Published 7 June 2021, The Daily Tribune

Online banking has become an integral part of our daily lives. We are able to make purchases such food, clothes, gadgets and even pay our bills by accessing our bank accounts though our smartphones.  

The convenience of online banking saves us much time and protects us by obviating the need to physically queue up in front of automated teller machines and counters. But this comfort also presents vulnerability in the hands of hackers who take advantage of technology to gain access to our personal bank accounts.

While online banking is convenient, it presents a single vulnerable point that hackers can expose for their scrupulous ends.
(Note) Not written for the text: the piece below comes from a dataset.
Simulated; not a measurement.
{"material": "Pmmn Cu₃Sn(100) on R-3m RbErS₂(10-14)", "family": "metals on semiconductors and insulators", "design": {"substrate": "RbErS2", "film": "Cu3Sn", "fit": 1}, "method": "One abrupt interface between two stoichiometric slabs in vacuum, at 0 K, with the film strained to the substrate. Indices are on the axes of each space group's standard setting. Each crystal was relaxed beforehand in r²SCAN+rVV10 in VASP. The learned potential PET-MAD ranked its faces and endings, and with D3 chose the arrangement, and but for magnetic metals and some other magnets set the film's thinning and inner displacements and each slab's far face, which DFT holds as they are. r²SCAN+rVV10 in our DFT code (PAW, 480 eV, dipole correction) relaxed up to 6 Å on each side of the interface, and the same atoms of each slab alone, for up to three pairs of endings. The values are those of the pair with the highest work of separation less the cost of its two cuts, which is the potential's less what the bare slabs gain in DFT. Band edges are those of the unstrained bulk crystals in HSE06, plus any spin–orbit shift from r²SCAN in VASP, lined up by the atoms' potentials in each slab's middle, and followed to the interface along any field there.", "check_against_measurements": {"summary": "The barriers were compared with published measurements on 249 pairs, whatever face was measured and with a pair's two barriers related by its measured gap, and were 0.45 eV off for electrons and 0.53 for holes (root mean square), with the largest misses on wide gaps. Their differences between two substrates under one metal beat predicting none, though for electrons only narrowly without the gaps of over 5 eV, but those between two metals on one substrate didn't: they were 0.44 eV off against 0.38, though 70% of those measured at 0.2 eV or more had the right sign. The works were compared with those of 62 pairs, mostly from liquid drops on ceramics or glass and then raised by 28% (the median by which the solid metals' calculated surface energies exceed their liquids' measured surface tensions), and were 0.76 J/m² too high on average, most of all on nitrides, SiC and diamond, and their differences were worse than predicting none (1.04 against 0.54 J/m²). The dipole is unchecked. Where two metals' barriers were calculated to differ by 0.65 eV or more, the measured difference was typically a third of that, so a ranking of metals is the calculation's, and may not hold in real contacts. The 25 electron barriers that were calculated at 0.6 eV or less, with 1.5 eV or more for holes, were 0.5 eV too low on average. About a fifth of the library was added after this comparison: most of its magnets, ordered alloys and semimetals, every crystal of over 24 atoms, and those with Pr, Nd or a noble gas. Eleven electron barriers with those metals, seven of them Cr's, were then 0.77 eV off, or 0.43 without Cr on BN, which was 2.2 eV too low. Three more were stopped unfinished.", "properties": {"electron barrier": {"bar": "missed, with an error in a change of substrate of 0.63 eV, against a bar of 0.40 and 1.31 for predicting no change", "least_change_taken_as_resolved": "0.65 eV"}, "hole barrier": {"bar": "missed, with an error in a change of substrate of 0.80 eV, against a bar of 0.40 and 1.71 for predicting no change", "least_change_taken_as_resolved": "0.8 eV"}}, "failed": {"a barrier's change between two metals on one substrate": "an error of 0.44 eV, against a bar of 0.40 and 0.38 for predicting no change", "work of separation": "an error in a change of 1.04 J/m², against a bar of 0.45 and 0.54 for predicting no change"}}, "known_limit": "Against measurements of liquid metals on crystals with a gap, this method's works of separation did worse than predicting no change. They are those of ideal, clean faces, and can be many times the measured ones, above all on diamond, SiC and nitrides. Where our DFT code holds a lanthanide's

Pass codes can be hacked if the owner is not alert enough to put extra security features to protect his or her account.

Because of the emerging cases of unauthorized access on personal bank accounts or any accounts without any permission of the actual owner, Republic Act (RA) 8484, otherwise known as “Access Devices Regulation Act of 1998,” as amended by Republic Act 11449 in 2019, was passed to protect people against this unlawful access.

The law recognizes the recent advances in technology and the widespread use of access devices in commercial transactions, hence seeks to protect the rights and define the liabilities of parties in such commercial transactions by regulating the issuance and use of access devices.

By acknowledging that access devices have been exploited by criminals and criminal syndicates in perpetrating fraudulent activities that ultimately undermine the trust of the public in the banking industry, the law classifies the commission of a crime using access devices as a form of economic sabotage and a heinous crime and shall be punishable to the maximum level allowed by law.

Section 9 (s) of Republic Act 8484, as amended by RA 11449, makes it illegal to access, with or without authority, any application, online banking account, credit card account, ATM account, debit card account, in a fraudulent manner, regardless of whether or not it will result in monetary loss to the account holder.

Clearly, the act of accessing another’s online banking account through fraudulent means constitutes as access device fraud and is unlawful. Under Section 10 (d) of said law, the fraudulent act is punishable by imprisonment for not less than six years and not more than 10 years and a fine of P500,000.00 or twice the value obtained by the offender, whichever is higher, without prejudice to the civil liability of the offender.

In relation to hacking of a system as well as skimming of at least 50 debit or credit cards, and bank accounts, these are punishable by a term of life imprisonment and fines ranging from P1 million to P5 million. In addition, possession of at least 10 counterfeit devices and the successful illegal access of an account is punishable with imprisonment ranging from 12 to 20 years and a fine of at least P500,000.

We are all responsible for our own digital and financial well-being.

Never allow your card to leave your sight, double check digital devices before swiping or inserting your card, create strong passwords and PINS ideally different per account or card, and always report to your bank any suspicious activity observed. Skimmers and hackers are inventive, but by practicing vigilance and proper cyber hygiene to avoid information and password theft, we can stop them at their tracks and protect our accounts.